Again, ledger attachments through brick veneers are very difficult and require a design professional.
The suggestion of connection through the brick for lateral load resistance is okay, as long as the gravity (vertical) loads are supported by another means. (as has been suggested, posts, dropped beam, etc.)
"We've always done it this way", means we've always been lucky. This goes for me too.
Glenn M
Glenn Mathewson
05-01-2008, 10:46 PM
I will add, now that the official response is posted above, one "realistic" thought. (sham on me, an inspector, for thinking "realistically" ha, ha!)
1. If the deck ledger is only a couple feet above the brick ledge (foundation) then there is likely not much distance for the lateral bending to occur, and it's not really that big a deal, in my opinion. (like a really short 2x4 temp post can be loaded more than a tall one) The higher you go up the veneer face, the bigger the problem gets.
Now just convince YOUR inspector of that!
Glenn M.
Rick Jeske
05-02-2008, 01:48 PM
If the deck ledger is only a couple feet above the brick ledge (foundation) then there is likely not much distance for the lateral bending to occur, and it's not really that big a deal, in my opinion. (like a really short 2x4 temp post can be loaded more than a tall one) The higher you go up the veneer face, the bigger the problem gets.
Thanks for all the responses guys.
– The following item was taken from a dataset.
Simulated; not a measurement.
{"formula": "CaLaPd2Cu2", "space_group": "P-3m1", "property": "relaxed structure and formation energy", "method": {"name": "r²SCAN", "program": "dft", "known_error": "On alloys and other crystals with few anions or none in our tests, it missed measured formation enthalpies by 0.05 eV per atom and volumes by 1.5% on average. Its competing phases and elements may have used any of our builds. Put on one zero, their energies agreed within 0.13 meV per atom in nine of ten, but about one magnetic run in fifty ended in another state."}, "notes": ["A learned potential took the relaxation's first steps, and DFT finished it. No distortion of lower symmetry was looked for, except any that an order of spins or orbitals brings, so the crystal may be unstable against one.", "The hull is built from a list of measured and predicted phases of these elements, in the same method. Most of those were relaxed by a learned potential and then loosely by DFT, which in a few left the potential's cell as it was.", "In our tests the cohesive energies of 22 transition metals missed by 0.4 eV per atom on average, and a compound carries its elements' errors in proportion.", "The states at the Fermi level are averaged over about 0.1 eV.", "Our list of phases has no other structure of this formula, so none was compared."], "structure": {"cell": {"a": 4.326, "c": 7.721}, "sites": [["Ca", "1a", 0, 0, 0], ["La", "1b", 0, 0, 0.5], ["Pd", "2d", "1/3", "2/3", 0.2528], ["Cu", "2d", "1/3", "2/3", 0.7615]], "relaxed_in": "r²SCAN", "before_relaxation": {"source": "a calculated one from the Alexandria database", "space_group": "P-3m1", "cell": {"a": 4.413, "c": 7.529}, "sites": [["Ca", "1a", 0, 0, 0], ["La", "1b", 0, 0, 0.5], ["Pd", "2d", "1/3", "2/3", 0.2528], ["Cu", "2d", "1/3", "2/3", 0.7608]]}}, "values": {"formation_energy_eV_per_atom": -0.489, "energy_above_hull_meV_per_atom": 51, "cohesive_energy_eV_per_atom": 4.16, "band_gap_eV": 0.0, "states_at_fermi_level_per_eV_per_atom": 0.3, "unenhanced_sommerfeld_coefficient_mJ_per_K2_per_mol_of_atoms": 0.71, "density_g_per_cm3": 6.89, "volume_Å3_per_atom": 20.86, "magnetic_order": "none", "dimensions_of_bonding": 3, "is_polar": false, "nearest_neighbours_Å": {"Pd–Cu": 2.5, "Ca–Cu": 3.1, "La–Pd": 3.14}, "neighbours": {"Ca": "6 Cu at 3.10 Å and 6 Pd at 3.17 Å", "La": "6 Pd at 3.14 Å and 6 Cu at 3.21 Å", "Pd": "3 Cu at 2.50 Å, 3 La at 3.14 Å and 3 Ca at 3.17 Å", "Cu": "3 Pd at 2.50 Å, 3 Ca at 3.10 Å and 3 La at 3.21 Å"}, "shortest_distances_of_other_pairs_Å": {"Ca–La": 3.86}, "lowest_mixture_of_other_formulas": [{"formula": "CaLaPd2", "space_group": "Amm2", "share_of_atoms": 0.4, "formation_energy_eV_per_atom": -0.787, "structure_is_from": "Alexandria"}, {"formula": "LaPdCu4", "space_group": "Cmmm", "share_of_atoms": 0.4, "formation_energy_eV_per_atom": -0.319, "structure_is_from": "our own calculations"}, {"formula": "CaPdCu", "space_group": "Imma", "share_of_atoms": 0.2, "formation_energy_eV_per_atom": -0.485, "structure_is_from": "Alexandria"}], "energy_above_that_mixture_meV_per_atom": 51}, "notes_on_the_results": {"notes": ["The formation energy is relative to fcc Ca, double hcp La, fcc Pd (ferromagnetic in r²SCAN, unlike the real metal; the moments lower that metal by about 10 meV per Pd atom) and fcc Cu.", "No lower state came from starting with parallel spins."]}, "run_times": {"relaxation_and_ground_state": ["The learned potential PET-MAD, first guess at the structure, which DFT may not use (6 atoms): 10 s on 4 vCPUs (AMD EPYC).", "r²SCAN single point, 5 runs (6 atoms): from 7 s (81 k-points, spin-polarised) to 14 s (972 k-points) on 4 vCPUs (AMD EPYC), summing to 47 s.", "r²SCAN relaxation (6 atoms, 375 k-points, 5 steps): 11 s on 4 vCPUs (AMD EPYC).", "r²SCAN relaxation (6 atoms, 972 k-points, 5 steps): 12 s on 16 vCPUs (AMD EPYC).", "r²SCAN single point with band energies (6 atoms, 405 k-points, bands at 202 k-points): 13 s on 4 vCPUs (AMD EPYC).", "Together these used 8.6 vCPU-minutes."]}}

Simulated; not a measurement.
{"formula": "C16H28CoN10O10", "space_group": "P-1", "property": "effective masses", "method": {"name": "r²SCAN+rVV10 without spin–orbit coupling or phonons, as the bare bands' conductivity masses, averaged over each edge's carriers at 300 K", "program": "The DFT code and BoltzTraP2 26.3.1"}, "notes": ["A carrier's mass is the harmonic mean over directions.", "The distance to the next band is the least at one k-point, among the states within 0.1 eV of the edge.", "A density-of-states mass is that of one band with both spins which would hold as many carriers.", "The moments are held in their order, which a real crystal may have lost at 300 K. Another order, even of nearly the same energy, can halve or double a heavy mass.", "Values are capped at 50 mₑ. A heavier mass is only rough, and the interpolation's noise can make it far too light.", "Coordinates of k are in the reciprocal axes of the conventional cell.", "The remaining notes are on the crystal's structure and ground state.", "Without a U, the gap in r²SCAN+rVV10 of a compound with moments on an open d shell can be several times too narrow.", "r²SCAN+rVV10 can choose the wrong magnetic order, or give one to a crystal that really has none."], "caution": "Some of these results are doubtful; see the notes after them.", "structure": {"cell": {"a": 7.48, "b": 8.971, "c": 9.062, "alpha": 95.72, "beta": 107.04, "gamma": 95.85}, "sites": [["Co", "1a", 0, 0, 0], ["C", "2i", 0.0702, 0.8582, 0.3107], ["C", "2i", 0.1411, 0.7916, 0.5823], ["C", "2i", 0.246, 0.0735, 0.3506], ["C", "2i", 0.2566, 0.6649, 0.5982], ["C", "2i", 0.2755, 0.0234, 0.4924], ["C", "2i", 0.4016, 0.6377, 0.7224], ["C", "2i", 0.435, 0.3138, 0.8609], ["C", "2i", 0.4512, 0.6012, 0.228], ["O", "2i", 0.0098, 0.5441, 0.8179], ["O", "2i", 0.1108, 0.2268, 0.057], ["O", "2i", 0.247, 0.9578, 0.9468], ["O", "2i", 0.3083, 0.3762, 0.8972], ["O", "2i", 0.4776, 0.1861, 0.892], ["N", "2i", 0.1173, 0.9696, 0.2377], ["N", "2i", 0.1629, 0.8866, 0.465], ["N", "2i", 0.2128, 0.5412, 0.4886], ["N", "2i", 0.3209, 0.4396, 0.5381], ["N", "2i", 0.4365, 0.498, 0.6796], ["H", "2i", 0.0294, 0.2421, 0.7421], ["H", "2i", -0.0078, 0.7447, 0.55], ["H", "2i", 0.0497, 0.3052, 0.1015], ["H", "2i", 0.0577, 0.4894, 0.2933], ["H", "2i", 0.1291, 0.5038, 0.8415], ["H", "2i", 0.1804, 0.2776, 0.9951], ["H", "2i", 0.1755, 0.8633, 0.6939], ["H", "2i", 0.3042, 0.1781, 0.3232], ["H", "2i", 0.3313, 0.9016, 0.0178], ["H", "2i", 0.3264, 0.0468, 0.9333], ["H", "2i", 0.364, 0.0701, 0.6081], ["H", "2i", 0.3242, 0.5355, 0.1455], ["H", "2i", 0.4088, 0.6806, 0.306], ["H", "2i", 0.4765, 0.703, 0.834]], "relaxed_in": "r²SCAN+rVV10", "starting_structure": "a measured one from the Crystallography Open Database"}, "values": {"electron_mass_mₑ": "over 50", "electron_masses_by_direction_mₑ": {"at 2° from c": "over 50", "at 9° from the normal to the bc plane": "over 50", "at 2° from the normal to the ac plane": "over 50"}, "electron_density_of_states_mass_mₑ": 16, "effective_density_of_conduction_states_at_300_K_per_cm3": 1.6e+21, "conduction_bottom_at": "zone-boundary point k = (0, 0.5, −0.5)", "distance_to_the_next_conduction_band_of_its_spin_eV": 0.81, "distance_to_the_conduction_bottom_of_the_other_spin_eV": 0.82, "hole_mass_mₑ": "over 50", "hole_masses_by_direction_mₑ": {"at 11° from the normal to the ab plane": "over 50", "at 7° from a": "over 50", "normal to the ac plane": "over 50"}, "hole_density_of_states_mass_mₑ": 15, "effective_density_of_valence_states_at_300_K_per_cm3": 1.5e+21, "valence_top_at": "zone-boundary point k = (−0.5, 0.5, 0.5)", "distance_to_the_next_valence_band_of_its_spin_eV": 0.16, "distance_to_the_valence_top_of_the_other_spin_eV": 0.67}, "ground_state": {"method": "r²SCAN+rVV10", "program": "dft", "energy_above_hull_meV_per_atom": 192, "magnetic_order": "ferromagnetic", "kind_of_order_is_decided_in_this_method": false}, "notes_on_the_results": {"notes": ["Electrons, whose edge lies at the zone-boundary point k = (0, 0.5, −0.5): 2100 mₑ at 2° from c, 4400 at 9° from the normal to the bc plane and 31000 at 2° from the normal to the ac plane, with a harmonic mean of 4100. Their density-of-states mass, that of one band with both spins which would hold as many carriers as all their valleys do, is 15.9 mₑ. At the edge's own wavevector, the next band of its spin lies 0.87 eV higher. Among the states within 0.1 eV of the edge, that vertical distance falls to about 0.81 eV. The other spin's edge lies about 0.82 eV higher.", "The valence band comes within 0.02 eV of its top at the zone-boundary point k = (0, 0.5, −0.5) too.", "Holes, whose edge lies at the zone-boundary point k = (−0.5, 0.5, 0.5): 410 mₑ at 11° from the normal to the ab plane, 1000 at 7° from a and 22000 normal to the ac plane, with a harmonic mean of 870. Their band comes within 0.02 eV of that edge at the zone-boundary point k = (0, 0.5, −0.5), where the gap counts as direct. Their density-of-states mass, that of one band with both spins which would hold as many carriers as all their valleys do, is 15.2 mₑ. At the edge's own wavevector, the next band of its spin lies 0.17 eV lower. Among the states within 0.1 eV of the edge, that vertical distance falls to about 0.16 eV. The other spin's edge lies about 0.67 eV lower.", "HSE06 puts the conduction bottom at zone-boundary point k = (0.5, 0, 0), so the electrons' masses may differ from these.", "HSE06 puts the valence top at zone-boundary point k = (0.5, 0, 0), so the holes' masses may differ from these.", "The gap of these bands, 1.88 eV, is well under HSE06's, 4.72, but HSE06 can overstate the gaps of such compounds, so either may be the nearer.", "The remaining notes are on the crystal's structure and ground state.", "Its volume ends 7% smaller than in the measured structure from which it began. The calculation leaves out thermal and zero-point expansion.", "The magnetic order is undecided, since the lowest states are too close to rank with confidence. The spins lie 7.5 Å or more apart and hardly couple, so they would be paramagnetic at all but the lowest temperatures."], "on_the_method": {"known_error": "We have no test on magnets or on crystals of molecules or on bands as narrow as its electrons' and holes', whose masses depend strongly on the functional, and whose real carriers often hop as small polarons."}}, "run_times": {"this_property": ["r²SCAN+rVV10 single point with band energies, 5 runs (65 atoms, 72 k-points, spin-polarised): from 77 s (bands at 36 k-points) to 6.9 min (bands at 320 k-points) on 16 vCPUs (Intel Xeon), summing to 16 min.", "BoltzTraP2, band interpolation and Boltzmann transport (65 atoms, 3 bands, 50 irreducible k-points): 3 s on 4 vCPUs (AMD EPYC).", "Together these used 4.1 vCPU-hours."]}}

My basement is a walkout, so the ledger would be up ~8 ft or more from the footer. I understand the concern for buckling brick, that's why the ledger should not bear lateral loads, only compression loading from the attachment bolts.
Deckdog seems to have hit upon a suitable compromise using posts at the house, yet tying to the house's frame to provide lateral stability.
It seems there is not homogeneity across the country regarding ledgers on brick veneers. I have even seen whole room additions and covered porches in my subdiv which use ledgers on brick veneer. This is 70's and 80's work however. I'll have to "sneak around" and see what the new homes have. I guess that is one good reason for using brick only on the facade, the rear is sided making ledgers easy.